====== Supplied passage ======
Saturday, February 20, 2010
by Desmond Ravenstone
When asked what Unitarian Universalists believe, we often point to our Seven Principles as a guide to our shared values. These principles are also cited in how we respond to various issues and questions in our lives, both individually and collectively. Yet this can also raise the question of how we apply them in various situations. Are we consistent, or selective? Do we apply all of the principles to a given problem, or only one at a time? And do we use them to “filter” our possible preconceptions and prejudices, or to challenge them in a more active process of discernment?
In the anthology Reverend X: How Generation X Ministers Are Shaping Unitarian Universalism, the Reverend John Cullinan recalls an incident related to him through an online message board:
A woman had come to the director of religious education at a church looking to volunteer as a teacher. In the course of their conversation, she admitted that she made the bulk of her living as a dominatrix. The DRE was troubled by this and explained that he found himself with a dilemma. “Do I,” he wondered, “ignore this information and take on a willing volunteer? Or do I reject her and avoid the potential controversy, or worse?”
Cullinan further elaborated how others involved in the exchange insisted that the DRE should accept her, citing the First Principle of accepting her inherent worth and dignity – and he in turn admitted how he was “astonished” that it “had been recast … as the maxim ‘don’t say no to people’” and “transformed into a tool by which the individual was absolved of the responsibility to make judgments or to be accountable to community.”
While I would agree on some level with the author that our First Principle was oversimplified, two other questions crossed my mind on reading this story. First: What about our other six principles, such as a free and responsible search for meaning and truth, and acceptance of one another and encouragement to spiritual growth in our congregations? Second: Why see only two possible responses – accept but ignore, or reject but avoid – neither of which seems like a constructive response?
Our principles are not merely a laundry list of good ideas. They are expressions of our core values of justice, love and discernment; and just as each of these values is linked inextricably to one another, so each of the Seven Principles relies upon one another. We cannot, for example truly accept and encourage one another to spiritual growth, or exercise the right of conscience and the use of the democratic process, without engaging together in a free and responsible search for meaning and truth. Our desire for a world community cannot be fully realized without also affirming our inherent worth and dignity, as well as our place in the interdependent web of all existence.
======
• Exercise prompt
Using the article on the Seven Principles of Unitarian Universalism, respond to each point below.
1. In which anthology does the Reverend John Cullinan recall the incident?
2. For what role was the woman looking to volunteer at the church?
3. Which three core values are the principles said to express?
====== Record excerpts ======
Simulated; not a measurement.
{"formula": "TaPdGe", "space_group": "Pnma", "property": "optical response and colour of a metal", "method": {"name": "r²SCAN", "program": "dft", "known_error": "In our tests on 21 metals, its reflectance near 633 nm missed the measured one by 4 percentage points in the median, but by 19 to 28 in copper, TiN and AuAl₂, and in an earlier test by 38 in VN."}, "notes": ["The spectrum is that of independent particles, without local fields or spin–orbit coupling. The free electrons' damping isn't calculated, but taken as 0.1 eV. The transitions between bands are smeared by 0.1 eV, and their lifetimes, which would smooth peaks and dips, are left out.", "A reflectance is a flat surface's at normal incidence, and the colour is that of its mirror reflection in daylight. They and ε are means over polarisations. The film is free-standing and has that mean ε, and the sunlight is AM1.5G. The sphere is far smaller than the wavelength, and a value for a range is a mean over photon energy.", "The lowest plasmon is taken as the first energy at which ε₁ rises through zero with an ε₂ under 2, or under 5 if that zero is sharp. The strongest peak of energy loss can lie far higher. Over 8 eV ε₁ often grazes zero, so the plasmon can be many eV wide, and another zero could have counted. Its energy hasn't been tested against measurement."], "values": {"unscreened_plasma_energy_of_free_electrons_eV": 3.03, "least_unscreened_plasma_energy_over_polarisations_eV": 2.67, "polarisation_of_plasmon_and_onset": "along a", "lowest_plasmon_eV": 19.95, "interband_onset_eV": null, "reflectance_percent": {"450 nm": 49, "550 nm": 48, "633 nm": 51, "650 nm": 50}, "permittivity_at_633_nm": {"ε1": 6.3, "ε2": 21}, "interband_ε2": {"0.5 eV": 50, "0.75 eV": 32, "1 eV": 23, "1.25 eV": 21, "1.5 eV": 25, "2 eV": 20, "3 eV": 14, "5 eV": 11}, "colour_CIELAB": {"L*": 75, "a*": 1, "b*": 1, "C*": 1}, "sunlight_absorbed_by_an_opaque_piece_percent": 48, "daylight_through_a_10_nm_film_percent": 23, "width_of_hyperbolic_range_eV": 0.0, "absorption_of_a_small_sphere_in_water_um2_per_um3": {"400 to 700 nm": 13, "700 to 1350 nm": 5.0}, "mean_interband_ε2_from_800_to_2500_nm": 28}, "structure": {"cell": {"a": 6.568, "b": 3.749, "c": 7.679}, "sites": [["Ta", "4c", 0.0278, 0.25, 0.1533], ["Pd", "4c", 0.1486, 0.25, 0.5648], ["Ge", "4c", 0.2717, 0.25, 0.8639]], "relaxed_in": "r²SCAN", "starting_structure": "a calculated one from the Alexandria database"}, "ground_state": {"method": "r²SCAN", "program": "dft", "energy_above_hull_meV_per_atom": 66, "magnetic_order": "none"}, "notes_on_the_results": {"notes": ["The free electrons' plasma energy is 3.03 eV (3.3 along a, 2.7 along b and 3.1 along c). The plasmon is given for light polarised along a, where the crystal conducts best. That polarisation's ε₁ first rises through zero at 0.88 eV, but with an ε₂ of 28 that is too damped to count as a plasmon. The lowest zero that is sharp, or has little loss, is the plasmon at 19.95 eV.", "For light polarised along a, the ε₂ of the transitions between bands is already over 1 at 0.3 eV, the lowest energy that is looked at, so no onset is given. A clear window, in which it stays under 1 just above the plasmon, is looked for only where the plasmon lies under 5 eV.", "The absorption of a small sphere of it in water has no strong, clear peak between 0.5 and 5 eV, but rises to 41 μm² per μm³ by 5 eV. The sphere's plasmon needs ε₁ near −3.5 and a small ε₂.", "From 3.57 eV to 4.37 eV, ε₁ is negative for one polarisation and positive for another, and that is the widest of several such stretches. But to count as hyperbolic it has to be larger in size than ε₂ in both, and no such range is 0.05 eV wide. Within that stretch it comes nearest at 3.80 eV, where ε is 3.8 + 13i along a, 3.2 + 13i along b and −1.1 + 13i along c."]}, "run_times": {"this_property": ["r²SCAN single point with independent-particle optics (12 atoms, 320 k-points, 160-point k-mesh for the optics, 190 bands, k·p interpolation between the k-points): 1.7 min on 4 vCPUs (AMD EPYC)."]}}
======
====== Record excerpts ======
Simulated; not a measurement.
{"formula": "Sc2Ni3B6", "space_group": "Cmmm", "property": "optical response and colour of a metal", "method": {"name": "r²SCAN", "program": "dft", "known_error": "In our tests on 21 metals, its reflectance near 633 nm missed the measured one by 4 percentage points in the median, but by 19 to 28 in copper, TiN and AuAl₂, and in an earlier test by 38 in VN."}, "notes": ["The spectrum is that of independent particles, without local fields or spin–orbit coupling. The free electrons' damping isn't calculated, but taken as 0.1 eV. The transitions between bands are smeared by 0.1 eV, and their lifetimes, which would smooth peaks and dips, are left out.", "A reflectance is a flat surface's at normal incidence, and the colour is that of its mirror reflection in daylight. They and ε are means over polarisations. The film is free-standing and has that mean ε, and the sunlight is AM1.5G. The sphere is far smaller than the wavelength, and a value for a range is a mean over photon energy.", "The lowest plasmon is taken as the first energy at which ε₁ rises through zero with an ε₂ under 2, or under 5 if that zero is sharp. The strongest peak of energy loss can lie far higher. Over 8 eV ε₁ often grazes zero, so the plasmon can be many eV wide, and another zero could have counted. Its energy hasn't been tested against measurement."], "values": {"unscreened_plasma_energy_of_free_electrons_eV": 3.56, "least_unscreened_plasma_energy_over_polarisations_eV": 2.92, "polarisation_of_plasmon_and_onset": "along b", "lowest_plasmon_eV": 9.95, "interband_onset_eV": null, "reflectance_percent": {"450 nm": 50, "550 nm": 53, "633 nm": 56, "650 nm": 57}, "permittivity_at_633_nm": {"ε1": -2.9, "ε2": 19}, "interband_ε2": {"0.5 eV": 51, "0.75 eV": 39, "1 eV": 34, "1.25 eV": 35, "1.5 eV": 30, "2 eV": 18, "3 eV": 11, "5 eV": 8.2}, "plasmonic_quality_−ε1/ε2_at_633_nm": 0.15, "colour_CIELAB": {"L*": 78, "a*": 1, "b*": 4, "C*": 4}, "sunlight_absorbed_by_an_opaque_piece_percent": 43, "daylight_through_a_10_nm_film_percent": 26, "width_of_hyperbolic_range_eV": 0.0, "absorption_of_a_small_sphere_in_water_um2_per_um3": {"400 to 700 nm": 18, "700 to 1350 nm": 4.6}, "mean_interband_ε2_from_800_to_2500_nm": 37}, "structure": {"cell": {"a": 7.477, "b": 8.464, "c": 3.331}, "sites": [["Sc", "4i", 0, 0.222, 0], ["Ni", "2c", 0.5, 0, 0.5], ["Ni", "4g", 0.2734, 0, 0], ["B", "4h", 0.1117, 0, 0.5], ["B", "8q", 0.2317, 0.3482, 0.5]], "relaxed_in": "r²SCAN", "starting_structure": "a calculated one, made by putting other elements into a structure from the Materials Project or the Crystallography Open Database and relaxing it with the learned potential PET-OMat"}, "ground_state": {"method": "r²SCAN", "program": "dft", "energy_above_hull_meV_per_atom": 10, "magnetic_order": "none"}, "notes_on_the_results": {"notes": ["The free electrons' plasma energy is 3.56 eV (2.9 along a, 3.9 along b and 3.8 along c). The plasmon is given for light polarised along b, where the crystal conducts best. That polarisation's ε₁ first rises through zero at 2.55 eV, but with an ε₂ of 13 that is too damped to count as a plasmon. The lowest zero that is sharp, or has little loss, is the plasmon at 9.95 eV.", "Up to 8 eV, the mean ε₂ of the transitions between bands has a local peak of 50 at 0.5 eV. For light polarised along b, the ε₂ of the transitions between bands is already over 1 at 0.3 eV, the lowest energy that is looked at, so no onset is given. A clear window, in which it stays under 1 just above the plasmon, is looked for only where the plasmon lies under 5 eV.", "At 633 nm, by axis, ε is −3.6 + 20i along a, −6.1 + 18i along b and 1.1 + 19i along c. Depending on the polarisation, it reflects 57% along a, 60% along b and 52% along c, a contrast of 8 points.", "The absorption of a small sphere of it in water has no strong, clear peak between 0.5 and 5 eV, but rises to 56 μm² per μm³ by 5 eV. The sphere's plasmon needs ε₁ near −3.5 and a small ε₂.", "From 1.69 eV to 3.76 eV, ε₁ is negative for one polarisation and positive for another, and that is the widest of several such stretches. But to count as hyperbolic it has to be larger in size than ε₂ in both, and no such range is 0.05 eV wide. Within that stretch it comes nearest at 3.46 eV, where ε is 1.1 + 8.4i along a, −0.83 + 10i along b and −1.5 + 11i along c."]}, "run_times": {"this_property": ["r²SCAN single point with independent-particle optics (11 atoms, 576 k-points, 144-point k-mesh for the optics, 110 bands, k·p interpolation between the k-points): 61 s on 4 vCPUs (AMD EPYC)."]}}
======
====== Record excerpts ======
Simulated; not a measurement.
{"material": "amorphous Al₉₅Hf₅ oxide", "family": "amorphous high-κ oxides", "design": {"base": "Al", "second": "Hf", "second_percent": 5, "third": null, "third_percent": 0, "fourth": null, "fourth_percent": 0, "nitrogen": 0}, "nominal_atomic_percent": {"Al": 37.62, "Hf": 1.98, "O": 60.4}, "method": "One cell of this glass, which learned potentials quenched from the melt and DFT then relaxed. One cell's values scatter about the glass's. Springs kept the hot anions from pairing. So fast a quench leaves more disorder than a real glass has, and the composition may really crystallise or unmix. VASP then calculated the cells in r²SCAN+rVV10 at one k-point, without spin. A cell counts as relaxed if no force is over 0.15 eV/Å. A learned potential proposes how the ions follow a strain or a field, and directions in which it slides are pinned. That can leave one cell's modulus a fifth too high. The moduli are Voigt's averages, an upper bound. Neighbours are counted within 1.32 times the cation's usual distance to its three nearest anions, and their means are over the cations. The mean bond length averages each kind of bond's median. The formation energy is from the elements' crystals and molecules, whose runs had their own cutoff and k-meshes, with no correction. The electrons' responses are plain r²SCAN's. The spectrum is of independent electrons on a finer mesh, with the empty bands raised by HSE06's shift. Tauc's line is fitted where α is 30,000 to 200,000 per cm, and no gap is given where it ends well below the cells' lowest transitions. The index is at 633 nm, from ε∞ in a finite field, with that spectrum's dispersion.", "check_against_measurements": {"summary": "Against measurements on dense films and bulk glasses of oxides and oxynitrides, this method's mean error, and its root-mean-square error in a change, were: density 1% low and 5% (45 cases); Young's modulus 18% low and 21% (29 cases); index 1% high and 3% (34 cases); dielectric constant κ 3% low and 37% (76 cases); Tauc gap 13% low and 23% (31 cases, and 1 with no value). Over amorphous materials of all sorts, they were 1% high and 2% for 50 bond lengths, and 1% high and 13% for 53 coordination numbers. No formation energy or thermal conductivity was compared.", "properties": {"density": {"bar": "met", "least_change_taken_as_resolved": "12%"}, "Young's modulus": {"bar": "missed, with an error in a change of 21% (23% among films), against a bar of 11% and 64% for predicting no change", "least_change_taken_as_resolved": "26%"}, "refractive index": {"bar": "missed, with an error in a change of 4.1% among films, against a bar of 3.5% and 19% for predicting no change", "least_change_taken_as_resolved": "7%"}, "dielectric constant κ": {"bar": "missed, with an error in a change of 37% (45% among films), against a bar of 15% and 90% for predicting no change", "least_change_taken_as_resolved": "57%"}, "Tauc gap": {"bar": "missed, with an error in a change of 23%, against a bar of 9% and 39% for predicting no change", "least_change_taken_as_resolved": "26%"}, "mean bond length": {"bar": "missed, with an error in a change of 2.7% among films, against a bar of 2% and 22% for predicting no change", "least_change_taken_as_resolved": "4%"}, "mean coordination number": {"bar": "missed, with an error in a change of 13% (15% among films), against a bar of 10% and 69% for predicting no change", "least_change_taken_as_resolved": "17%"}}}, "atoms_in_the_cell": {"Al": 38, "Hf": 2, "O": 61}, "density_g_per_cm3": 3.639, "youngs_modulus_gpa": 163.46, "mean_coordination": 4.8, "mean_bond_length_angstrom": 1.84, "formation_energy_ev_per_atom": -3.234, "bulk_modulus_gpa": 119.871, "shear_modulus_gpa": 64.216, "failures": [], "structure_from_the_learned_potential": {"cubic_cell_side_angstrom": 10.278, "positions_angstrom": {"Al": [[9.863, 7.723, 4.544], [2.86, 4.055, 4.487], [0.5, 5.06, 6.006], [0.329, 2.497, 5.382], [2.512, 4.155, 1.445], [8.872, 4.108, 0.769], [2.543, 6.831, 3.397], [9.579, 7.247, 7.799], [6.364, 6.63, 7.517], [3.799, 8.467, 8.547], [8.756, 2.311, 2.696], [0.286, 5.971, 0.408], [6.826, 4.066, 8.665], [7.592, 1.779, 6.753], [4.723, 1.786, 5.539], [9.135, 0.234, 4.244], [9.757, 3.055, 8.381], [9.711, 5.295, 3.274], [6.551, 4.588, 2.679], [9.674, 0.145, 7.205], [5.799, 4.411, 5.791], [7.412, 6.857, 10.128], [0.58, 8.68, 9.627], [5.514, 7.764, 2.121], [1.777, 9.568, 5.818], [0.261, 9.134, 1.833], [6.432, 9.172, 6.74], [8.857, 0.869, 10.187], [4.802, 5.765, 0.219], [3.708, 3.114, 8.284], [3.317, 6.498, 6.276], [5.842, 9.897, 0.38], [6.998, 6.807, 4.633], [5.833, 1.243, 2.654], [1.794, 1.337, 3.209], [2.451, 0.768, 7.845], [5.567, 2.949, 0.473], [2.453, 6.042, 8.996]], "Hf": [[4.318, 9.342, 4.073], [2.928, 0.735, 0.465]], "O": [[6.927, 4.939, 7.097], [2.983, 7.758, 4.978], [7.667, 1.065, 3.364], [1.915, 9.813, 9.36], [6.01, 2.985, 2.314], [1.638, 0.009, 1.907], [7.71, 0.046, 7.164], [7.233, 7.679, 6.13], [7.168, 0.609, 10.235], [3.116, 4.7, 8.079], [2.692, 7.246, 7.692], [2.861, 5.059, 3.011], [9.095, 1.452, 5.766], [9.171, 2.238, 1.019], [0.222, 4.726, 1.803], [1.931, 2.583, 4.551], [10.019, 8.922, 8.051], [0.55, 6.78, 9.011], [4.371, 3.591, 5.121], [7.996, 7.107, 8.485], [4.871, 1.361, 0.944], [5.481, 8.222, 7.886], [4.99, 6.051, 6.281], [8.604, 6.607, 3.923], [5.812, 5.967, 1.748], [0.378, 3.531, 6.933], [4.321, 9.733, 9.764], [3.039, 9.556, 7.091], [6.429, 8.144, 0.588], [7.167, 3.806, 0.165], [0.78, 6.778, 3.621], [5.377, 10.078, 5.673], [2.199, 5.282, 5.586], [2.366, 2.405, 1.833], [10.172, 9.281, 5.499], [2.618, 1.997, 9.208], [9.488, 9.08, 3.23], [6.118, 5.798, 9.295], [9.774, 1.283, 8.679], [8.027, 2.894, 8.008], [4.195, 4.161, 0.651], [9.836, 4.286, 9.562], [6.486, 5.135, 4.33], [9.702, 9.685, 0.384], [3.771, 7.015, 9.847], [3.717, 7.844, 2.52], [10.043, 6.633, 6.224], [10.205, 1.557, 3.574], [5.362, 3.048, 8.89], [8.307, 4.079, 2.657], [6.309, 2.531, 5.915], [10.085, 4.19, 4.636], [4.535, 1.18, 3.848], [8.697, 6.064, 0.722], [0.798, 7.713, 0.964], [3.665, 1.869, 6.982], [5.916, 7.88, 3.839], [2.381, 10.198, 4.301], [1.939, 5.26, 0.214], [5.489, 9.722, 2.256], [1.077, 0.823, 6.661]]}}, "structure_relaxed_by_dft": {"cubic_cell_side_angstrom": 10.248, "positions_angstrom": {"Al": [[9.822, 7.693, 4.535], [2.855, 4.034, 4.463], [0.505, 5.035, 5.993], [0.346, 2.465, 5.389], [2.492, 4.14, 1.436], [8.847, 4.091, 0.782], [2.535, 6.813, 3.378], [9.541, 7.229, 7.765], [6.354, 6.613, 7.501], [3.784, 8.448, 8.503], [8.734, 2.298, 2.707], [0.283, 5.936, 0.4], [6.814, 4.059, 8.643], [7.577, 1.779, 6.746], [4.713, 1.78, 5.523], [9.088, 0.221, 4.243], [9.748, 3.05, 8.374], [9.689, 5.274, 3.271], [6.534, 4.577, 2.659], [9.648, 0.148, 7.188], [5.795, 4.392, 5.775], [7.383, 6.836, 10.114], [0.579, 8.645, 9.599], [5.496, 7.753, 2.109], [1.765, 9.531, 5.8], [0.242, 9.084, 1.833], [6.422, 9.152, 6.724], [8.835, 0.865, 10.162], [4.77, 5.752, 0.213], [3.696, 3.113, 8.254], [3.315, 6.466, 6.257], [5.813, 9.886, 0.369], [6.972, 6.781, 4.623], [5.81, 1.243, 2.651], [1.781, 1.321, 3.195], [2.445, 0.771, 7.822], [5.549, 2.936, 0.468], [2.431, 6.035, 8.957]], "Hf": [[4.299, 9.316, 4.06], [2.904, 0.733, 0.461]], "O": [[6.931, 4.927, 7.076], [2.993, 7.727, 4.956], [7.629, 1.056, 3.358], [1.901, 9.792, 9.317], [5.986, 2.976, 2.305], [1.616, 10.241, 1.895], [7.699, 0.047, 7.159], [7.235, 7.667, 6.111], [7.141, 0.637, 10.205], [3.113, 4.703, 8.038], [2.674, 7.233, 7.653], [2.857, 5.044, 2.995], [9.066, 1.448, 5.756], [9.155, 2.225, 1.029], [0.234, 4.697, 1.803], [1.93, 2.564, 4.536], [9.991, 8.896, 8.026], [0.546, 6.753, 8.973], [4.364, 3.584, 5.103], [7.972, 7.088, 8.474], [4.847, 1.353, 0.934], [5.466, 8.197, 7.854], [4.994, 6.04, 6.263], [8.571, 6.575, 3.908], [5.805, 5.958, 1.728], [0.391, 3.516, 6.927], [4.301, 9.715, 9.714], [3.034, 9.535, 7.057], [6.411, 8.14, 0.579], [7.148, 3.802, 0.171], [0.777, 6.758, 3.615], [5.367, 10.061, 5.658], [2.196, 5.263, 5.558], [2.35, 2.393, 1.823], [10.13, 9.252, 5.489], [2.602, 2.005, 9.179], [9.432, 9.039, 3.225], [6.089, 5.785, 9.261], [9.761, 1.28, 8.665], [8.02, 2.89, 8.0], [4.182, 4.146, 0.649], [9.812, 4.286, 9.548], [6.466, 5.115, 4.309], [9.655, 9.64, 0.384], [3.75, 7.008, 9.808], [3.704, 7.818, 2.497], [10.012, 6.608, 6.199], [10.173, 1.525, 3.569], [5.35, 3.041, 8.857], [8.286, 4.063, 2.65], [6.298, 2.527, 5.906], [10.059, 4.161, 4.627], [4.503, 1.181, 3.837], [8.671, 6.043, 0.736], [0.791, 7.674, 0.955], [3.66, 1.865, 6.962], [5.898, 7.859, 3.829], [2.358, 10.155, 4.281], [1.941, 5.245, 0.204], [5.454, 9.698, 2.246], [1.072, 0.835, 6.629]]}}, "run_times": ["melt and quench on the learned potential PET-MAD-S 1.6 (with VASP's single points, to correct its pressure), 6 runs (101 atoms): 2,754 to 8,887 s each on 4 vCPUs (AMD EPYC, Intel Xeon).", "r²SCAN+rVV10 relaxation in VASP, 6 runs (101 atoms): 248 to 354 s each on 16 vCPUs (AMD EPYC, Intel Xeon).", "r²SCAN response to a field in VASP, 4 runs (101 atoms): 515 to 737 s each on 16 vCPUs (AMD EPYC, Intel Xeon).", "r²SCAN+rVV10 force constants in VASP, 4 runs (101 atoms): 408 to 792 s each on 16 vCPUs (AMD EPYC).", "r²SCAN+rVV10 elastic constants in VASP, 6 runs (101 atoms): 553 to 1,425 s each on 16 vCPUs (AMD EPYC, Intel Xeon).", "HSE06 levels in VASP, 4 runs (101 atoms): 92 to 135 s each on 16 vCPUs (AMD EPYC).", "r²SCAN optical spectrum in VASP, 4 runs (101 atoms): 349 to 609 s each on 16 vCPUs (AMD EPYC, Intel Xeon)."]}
======
• Problem solution
1. Reverend X: How Generation X Ministers Are Shaping Unitarian Universalism
2. Teacher
3. Justice, love and discernment